According to the text on the relation between A.M., G.M. and H.M., what equation has $a$ and $b$ as its roots?

[[ Exercise text, beginning ]]

Relation between A.M., G.M. and H.M. - Practice Questions & MCQ

Properties of A.M. and G.M
A and G are arithmetic and geometric mean of ' $a$ ' and ' $b$ ', two real, positive and distinct numbers. Then,
$a$ and $b$ are the roots of the equation $x^2-2 A x+G^2=0$.
a and b are given by $A \pm \sqrt{(A+G)(A-G)}$.

Proof:

$
\begin{aligned}
& A=\frac{a+b}{2} \Rightarrow 2 A=a+b \\
& G=\sqrt{a b} \Rightarrow G^2=a b
\end{aligned}
$

$a$ and $b$ are the roots of the equation, then

$
\begin{aligned}
& x^2-2(\text { sum of roots }) x+\text { products of roots }=0 \\
& \Rightarrow x^2-(a+b)+a b=0 \\
& \Rightarrow x^2-2 A x+G^2=0
\end{aligned}
$
The roots of the equation are

$
\begin{aligned}
& x=\frac{2 A \pm \sqrt{(-2 A)^2-4 \cdot 1 \cdot G^2}}{2} \\
& x=A \pm \sqrt{(A+G)(A-G)}
\end{aligned}
$

[[ Exercise text, end ]]
[[ Information shown, beginning ]]

formula	symmetry	system	functional	result
FeY<sub>8</sub>	P-62m, #189	-	DFT (r2SCAN)	density of electronic states g(E) within roughly 0.2 eV on either side of the Fermi level 1.103 states/eV per atom; spin polarization near the Fermi level 12.83 %; maximum atom-resolved spin moment 0.264 μ_B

[[ Information shown, end ]]

§ **Output below**
$x^2-2 A x+G^2=0$